Instructions →
a - From the business ethics essay, list every case the text names as a publicized lapse of ethical conduct that business ethics teaching reacts to.
b - According to the business ethics essay, which two companies started out with an idealistic mission and diverged as they matured?

Passage provided →
========================================

The Purpose of Life is Not Happiness, It is Usefulness.: The difference between self-interest and selfishness.

John Cousins
February 7, 2023
7 min read
Photo by jesse orrico on Unsplash

Do you find yourself partying too much or pining for extravagant get-away vacations? Are you working for the weekend? Do you get caught up in TGIF and come down on Sunday evening and Monday morning?

Acting ethically is how we create a life we don’t ache to escape.

A person who makes selfish choices or acts contrary to their conscience can never be at peace. Making great money working in a company whose purpose you question can feel schizo.

Many companies start out with an idealistic mission and diverge as they mature. Juul and Facebook come to mind.

The fundamental concept that falls out of business pursuits is how we conduct ourselves and treat others when pursuing an opportunity. This question is central to business ethics.

Ethics is foundational to proper management and leadership practice.

Business ethics examines ethical principles and problems that arise in a business environment. It applies to business conduct. Ethics is relevant to the behavior of individuals and organizations.

Ethics is not merely a business concern; it is a human concern.

Ethics is the study of how to live a good life. We want our lives to be meaningful, and as such, we want our business activities and the way we make our living to be significant and useful. We want meaning and purpose to drive our pursuits.

Think of developing business skills and knowledge as a way to impress your personal stamp on the world effectively and beneficially, not as an oblique strategy to become successful as a way to impress others with your success.

I chose the word “meaningful” on purpose because that is the center-piece of thinking about ethics concerning business activities. Our goal should be to make a positive impact on people’s lives, including our own.

We live in a time of increased latitude about creating our careers and interacting directly with customers. Our responsibilities in such situations require us to have a firm grasp of ethical behavior. People and brands must deliver on their promise. And part of that promise should be, first, do no harm.

Ethical issues arise in business settings as a result of the tension between the profit-maximizing behavior of capitalism and non-economic concerns. The profit-maximizing behavior may derive from the perspective of the individual, a group, a corporation, or country.

Many questionable business practices can be profitable or expedient. We must all decide how we behave and promote our business activities, and what business activities we choose to pursue and participate in.

Business ethics seems to be taught primarily as a reaction to highly publicized lapses of underlying ethical conduct by stewards of corporations like Enron, WorldCom, Bernie Madoff, Arthur Andersen, the savings and loan scandals of the late 1980s, the banking and financial crises of 2008, and FIFA.

We hear about many cautionary tales of personal greed perverting the decisions and behavior of people in positions of responsibility and power. The actors change, but the story is always the same. Its all about scandal and fraud.

Power is not only abused for financial gain. Sexual misconduct is another example of abusing power.

Business ethics has been added to MBA programs in recent years ostensibly as an antidote and preventative measure to this kind of behavior. Businesses have also added Codes of Ethics and Social Responsibility to their mission statements as ways of acknowledging the dilemma.

It is questionable whether these efforts address the issue at large in any practical way. People have an innate sense of right and wrong. Yet this innate ethical sense is challenged when the right decisions fly contrary to personal gain.

There are obvious issues to address, such as “don’t steal and don’t lie.” These bromides are often quoted without any context. They are trite and unoriginal ideas intended to soothe and satisfy our desire to feel ethical.

========================================

Extracted material →
## PaP (Fm-3m)
DFT (r2SCAN) results
real part of the relative permittivity at 633 nm: 1.6
Im(ε) at 633 nm: 6.0

## orthorhombic Tm₆Ni₂Ga (Immm, No. 71)
DFT (r2SCAN) results
real part of the relative permittivity at 633 nm: -3.4
Im(ε) at 633 nm: 21

## monoclinic Cu₃Ag₂Au₂ (C2/m, No. 12)
DFT (r2SCAN) results
real part of the relative permittivity at 633 nm: -11
Im(ε) at 633 nm: 5.6

## Sr3Fe2TiO9 (P-3m1)
r2SCAN+U results
real part of the relative permittivity at 633 nm: 2.7
Im(ε) at 633 nm: 2.9

## orthorhombic NiSi₂ (nickel disilicide) (Cmce, No. 64)
DFT (r2SCAN) results
real part of the relative permittivity at 633 nm: 6.7
Im(ε) at 633 nm: 18

## tetragonal BaZr₂As₂O (P4/mmm, No. 123)
DFT (r2SCAN) results
real part of the relative permittivity at 633 nm: 5.7
Im(ε) at 633 nm: 6.5

## tetragonal Ni₇SiAs₂P₂ (I4/mmm, No. 139)
DFT (r2SCAN) results
real part of the relative permittivity at 633 nm: -9.9
Im(ε) at 633 nm: 24

## tetragonal RhIr₃ (I4/mmm, No. 139)
DFT (r2SCAN) results
real part of the relative permittivity at 633 nm: -26
Im(ε) at 633 nm: 37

========================================

Answers per task →
a - Enron, WorldCom, Bernie Madoff, Arthur Andersen, the savings and loan scandals of the late 1980s, the banking and financial crises of 2008, and FIFA

b - Juul and Facebook